Third Track Project is a Go
The highly controversial Third Track project has been given approval by the MTA Capital Review Board. The State Assembly, Senate and Governor's representatives on the panel gave the thumbs upl to the project after localities signed Memorandums of Understanding (MOUs). The approval of the project will allow for approximately 10 miles of track from Hicksville to Floral Park to be constructed. Governor Andrew Cuomo took a victory lap on his "big win" for the project stating, "After decades of delay, today we took action to fundamentally change the economy on Long Island and secure its future prosperity. I am proud to partner with our local governments and the Legislature with a project that is going to change the game for the Long Island region and all its residents that will benefit from it for generations to come.”
MTA interim Executive Director Veronique Hakim was also very pleased with the approval adding, “The MTA took extensive time to talk with local villages and officials and address concerns they may have, and that effort was successful. Today we conclude with a positive outcome. This project will not only build the track, but it will also modernize the Long Island Rail Road with a new signal system, remove dangerous grade crossings literally saving lives, accommodate positive train control, and bring additional commuter parking.”
The approval was announced by Governor Cuomo and Senator John Flanagan after what many have called a process marked by bullying, backroom deals and special interest money pouring into Nassau County. Floral Park, New Hyde Park, Stewart Manor, Bellerose Village and Bellerose Terrace. The villages and unincorporated areas were a local battleground where hundreds of thousands of dollars of mailings, television ads and electronic media were used to influence local officials and communities. Along the way, the bullying of New Hyde Park's Mayor and "dark" political money almost derailed the project. However, hundreds of thousands of dollars of more media advertising polluted the airwaves with attacks on local Mayors, Senators, Trustees and labeling communities as obstructionist continued.

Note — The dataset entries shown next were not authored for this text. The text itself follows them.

Q: What does rVV10 give for 2H-tungsten ditelluride in P6$_{3}$/mmc (-1.6% axial strain in the [0001] direction)?
A: The volume is 26.3 Å³ per atom.

Task: estimate the OFR2 result for CaIr$_{2}$C$_{2}$ in Fddd.
Answer: volume 14.0 Å³ per atom

Q: What does PBEsol give for V$_{2}$CN in P$\bar{6}$m2?
A: The energy of formation is -0.81 eV per atom.

Task: estimate the PBEsol result for AlLa in Pm$\bar{3}$m.
Answer: bulk modulus 55 GPa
Simulation summary

| Crystal | System | Method | Remark | Result |
|---|---|---|---|---|
| Pca2_1 Hf₀.₅Zr₀.₅O₂ (111) slab in vacuum (5 cation layers) | polar direction c, Hf/Zr/Hf/Zr plane sequence, each surface loses 1 O per 45 Å² cell and gains 2 F per O lost | r2SCAN+rVV10 | not checked against measurements | avg. O bond length (O CN = 4, positive polar face) 2.17 Å; average Bader charge of 4-fold coordinated O on the positive polar surface -1.34 e |
| Pca2_1 ZrO₂ (111) slab in vacuum (5 cation layers) | polar axis along c, 4 O replaced by NH on each surface per 46 Å² cell | r2SCAN+rVV10 | not checked against measurements | mean d(M–O_4c) at the P⁻ surface 2.17 Å; average net Bader charge of O with 4 cation neighbors at the P− surface -1.35 e |
| a free-standing (111) film of 5 cation layers cut from polar orthorhombic (Pca21) HfO2 | polar axis c, with 2 × (O replaced by 2 F) on each face per 45 Å² cell | r2SCAN+rVV10 | not checked against measurements; it may have no barrier to the lower form; only metastable | avg. O bond length (O CN = 4, positive polar face) 2.19 Å; average Bader charge of 4-fold coordinated O on the positive polar surface -1.34 e |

The approval of the project was not universal. Some local officials continued to ask questions and demand answers and relief from State representatives of the MTA, Governor's office and LIRR. Negotiations, according to insiders, were marked by press leaks and attacks of officials that were termed to be completely out of bounds. One such attack was so vicious and mean spirited on the side promoting the Third Track that Governor Cuomo himself called the elected official to discuss the matter.
Senator Elaine Phillips, who is a critic of the plan, has been quite outspoken on the issues revolving Penn Station, derailments and infrastructure. The Senator has noted that those issues should be addressed first and that funding should be channeled to the efforts first. "I strong believe the MTA must strike an appropriate balance between fixing the problems responsible for the derailments, disruptions and delays that LIRR commuters have experienced and making strategic investments necessary to facilitate the region's growth. Given the urgency of returning the system to a state of good repair, I believe that should be the immediate priority." On the Assembly side, Assemblymember Solages had given tacit approval of the project as was reported by Newsday last fall. Assemblyman Ed Ra has been a consistent opponent of the project.

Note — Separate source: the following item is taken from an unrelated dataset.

Computed values

[LDA] ZrNi3Be2 (Cmmm), (100) slab, without spin polarization: surface energy γ = 2.65 J/m^2
[r²SCAN with HSE06 band edges] TaB2 on CdSe(000-1) (remark: this method failed a lab check: a barrier's change between two contacts on one III–V crystal; this method failed a lab check: a barrier's change between two nitrides or other such compounds on Si or Ge): Φ_Bn = 0.493 eV, Φ_Bp = 0.922 eV
[r²SCAN+rVV10] W(110) on TiC(110) (rock salt structure): equilibrium interfacial distance d_0 = 1.49 angstrom
[r²SCAN+rVV10 with HSE06 band edges] P63/mmc Co(0001) on P-3m1 MgBr2(0001) (remark: this method failed a lab check: a barrier's change between two metals on one substrate): Φ_Bn = 1.21 eV, Φ_Bp = 4.24 eV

Mayor Dominic Longobardi was also critical of the approval. "The facts are and remain the same. Our community is opposed to the project because of all the still unanswered questions, concerns and impacts that our Village will have during the construction process. The MOU was our Village's only safety net that we could count upon to bring accountability to our community. Absent that very difficult, challenging and frustrating collaboration with the MTA, we wouldn't have a leg to stand on. Now the Village has a path for direct recourse with the MTA."
Third Track Committee Chair Archie Cheng added, "It was our hope that when the Governor tasked MTA Chair Lhota to come back with a comprehensive plan to address the collapse of Penn Station and surrounding infrastructure that it would be a time out where the MTA would critically look at the true and immediate needs of the system. The funding being used for the Third Track should be used right now to fix Penn Station, derailment issues and infrastructure that is in disrepair. It would also have given our communities on the main line the ability and opportunity to educate the public on the MOU and all the outstanding and critical issues that our Village governments were facing. I wish that the same enthusiasm for the Third Track project could be channeled towards the Summer of Hell and the dangerous situation at Penn Station."
Recent community meetings have become flashpoints for residents to express their concerns and objections to the project. Additionally, many neighborhoods throughout Floral Park have been bombarded with mailings attacking opponents of the project paid for by labor unions and special interest PACS who stand to gain from the construction.
Kevin Law, president of the Long Island Association, said, “Governor Cuomo and Majority Leader Flanagan should be commended for reaching an agreement to add a Third Track to the LIRR that was envisioned a half century ago and will now result in a $2 billion investment to the region, economic growth and a better experience for commuters while addressing the legitimate concerns of surrounding communities.”